Today, researchers, architects, city planners and DB employees are already working on the future of rail freight transport. They are designing stations that are more flexible, more efficient and – most importantly – smarter.
Passenger railway stations that form part of a larger complex of buildings, containing offices, apartments and local recreation centres, are conceivable. As central hubs between various modes of transportation, the railway stations of the future will continue to grow in importance. In just a few decades, passengers will commute in a high-speed, autonomous pods from one interchange point to the next. Smaller railway stations will become lively centres of public life.
The more cities grow, the less centrally organised they will be. Instead of one city centre, there will be many smaller centres, similar to the current situation in Berlin. Railway stations can become the core of these hyper-local communities", says Johannes Zück from DB. He is working on the topic of smart cities in the department for Group strategy.

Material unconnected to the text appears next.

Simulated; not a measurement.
{"formula": "Cs2RbFe(CN)6", "space_group": "P2_1/c", "property": "magnetic ordering temperature, exchange couplings and magnons", "method": {"name": "r²SCAN fit to collinear orders' energies, with a classical Monte Carlo", "program": "The DFT code and UppASD 6.0.2", "known_error": "On insulators in our tests, it came within a quarter of the measured ordering temperature for 8 of 17, and was mostly too high."}, "notes": ["These values belong to the calculated collinear order, which may well not be the real one, and another order would have others.", "The couplings are from the energies of collinear orders, with the relaxed crystal held. 13 runs were made, in cells of up to 64 atoms. The k-meshes have 16 to 36 points.", "The Curie–Weiss temperature is much rougher than an ordering temperature, and can have the wrong sign where couplings compete.", "A coupling's neighbours are the number of such pairs that an atom of its first site has, on average.", "With the same couplings, quantum spins S would have mean-field and Curie–Weiss temperatures (S + 1)/S times as large as these classical ones.", "For Cr, Mn, Fe and Ni, r²SCAN's couplings are about 1.2 to 2.2 times too strong (judging by Alaei et al., arXiv:2504.15764). Classical spins order too low, which partly hides that in the temperature.", "The remaining notes are on the crystal's structure and ground state.", "r²SCAN can choose the wrong magnetic order, or give one to a crystal that really has none."], "caution": "Some of these results are doubtful; see the notes after them.", "values": {"curie_temperature_K": 0.21, "mean_field_temperature_K": 0.31, "curie_weiss_temperature_K": 0.31, "model_keeps_the_order": true, "magnon_bandwidth_meV": 0.25, "mean_spins_with_what_they_induce_μB": {"Fe": 1.0}, "chief_couplings": [{"pair": "Fe–Fe", "distance_Å": 7.83, "neighbours": 2, "J_meV": 0.0}, {"pair": "Fe–Fe", "distance_Å": 7.92, "neighbours": 4, "J_meV": 0.0}, {"pair": "Fe–Fe", "distance_Å": 8.05, "neighbours": 4, "J_meV": 0.01}, {"pair": "Fe–Fe", "distance_Å": 8.26, "neighbours": 2, "J_meV": 0.02}]}, "structure": {"cell": {"a": 7.829, "b": 8.257, "c": 13.516, "beta": 123.98}, "sites": [["Cs", "4e", 0.2185, 0.0758, 0.743], ["Rb", "2a", 0, 0, 0], ["Fe", "2d", 0.5, 0, 0.5], ["C", "4e", 0.2646, 0.1184, 0.4688], ["C", "4e", 0.3322, 0.6915, 0.9496], ["C", "4e", 0.4227, 0.0269, 0.3395], ["N", "4e", 0.1183, 0.1884, 0.4473], ["N", "4e", 0.228, 0.6937, 0.4187], ["N", "4e", 0.377, 0.0479, 0.2423]], "relaxed_in": "r²SCAN", "starting_structure": "a calculated one from the Materials Project"}, "ground_state": {"method": "r²SCAN", "program": "dft", "energy_above_hull_meV_per_atom": 94, "magnetic_order": "ferromagnetic", "kind_of_order_is_decided_in_this_method": false}, "notes_on_the_results": {"notes": ["They are fitted to E = −Σ J e·e over pairs of unit vectors, so a positive J favours parallel spins. There are 4 couplings, out to 8.3 Å, which take in those of longer bonds. The fit misses the energies by 0.00 meV per spin, where those energies span 0.06 meV per spin.", "All of one atom's couplings add up to: Fe +0.08 meV.", "In the model this order is stable against every small turn, so no spiral, canting or other order lies lower.", "The order's stiffness depends on distant couplings, which stand in for all longer ones, so the Monte Carlo's figure is rough.", "The magnons are from linear spin-wave theory without anisotropy, and the stiffness D of ħω = Dq² is 1.2 meV Å², the geometric mean of three principal values that run from 0.27 to 3.4. That is an exchange stiffness A of 0.00 pJ/m. But the long waves depend too much on distant couplings for that to be given as a value.", "The remaining notes are on the crystal's structure and ground state.", "The magnetic order is undecided, since the lowest states are too close to rank with confidence. The spins lie 7.8 Å or more apart and hardly couple, so they would be paramagnetic at all but the lowest temperatures.", "The gap depends on the order: in r²SCAN and on the same k-points, another state, with opposed spins and no net moment, has a gap that is 0.05 eV wider.", "Without a U, the gap in r²SCAN of a compound with moments on an open d shell can be several times too narrow."]}, "run_times": {"this_property": ["r²SCAN single point, 13 runs (spin-polarised): from 24 s (32 atoms, 36 k-points) to 62 s (64 atoms, 16 k-points) on 16 vCPUs (AMD EPYC), summing to 9.2 min.", "UppASD, classical Heisenberg Monte Carlo temperature scan with the model's ground state and spin waves (2 spins and 12 couplings per cell, supercells of some thousands of spins): 15 s on 16 vCPUs (AMD EPYC).", "Together these used 2.5 vCPU-hours."]}}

Hauling freight all the way into the city centre
Naturally, these changes will affect freight transport, too. Freight trains have long been high-tech modes of transportation with a high level of interconnectedness. In future, they could become even smarter and more efficient.
The German Aerospace Centre (DLR), for example, is working on the "Next Generation Train NGT Cargo" project to devise the train of the future. "We want to make transporting goods by rail more flexible, efficient and punctual and thus more attractive", says Joachim Winter, the project head. Smart individual wagons with their own electric drive could be ordered by customers using apps and assembled into trains by means of automated processes. Coupling and control processes managed digitally will network the single wagonload network with block trains operating at constant intervals. That will save time and money and add to the number of trains that can travel on the network.
The transshipment terminals will also change accordingly. Various carriers will be automatically loaded and unloaded on open sidings and in centralized logistics centres. It will be possible to transport even small quantities of freight at a reasonable cost.
These highly automated means of conveyance will even transport cargo up to the last mile. The transshipment terminals in the cities and metropolitan regions of the future will be linked to an underground rail network. Freight will be loaded automatically on multiple levels or transferred onto other modes of transport while city life continues above ground.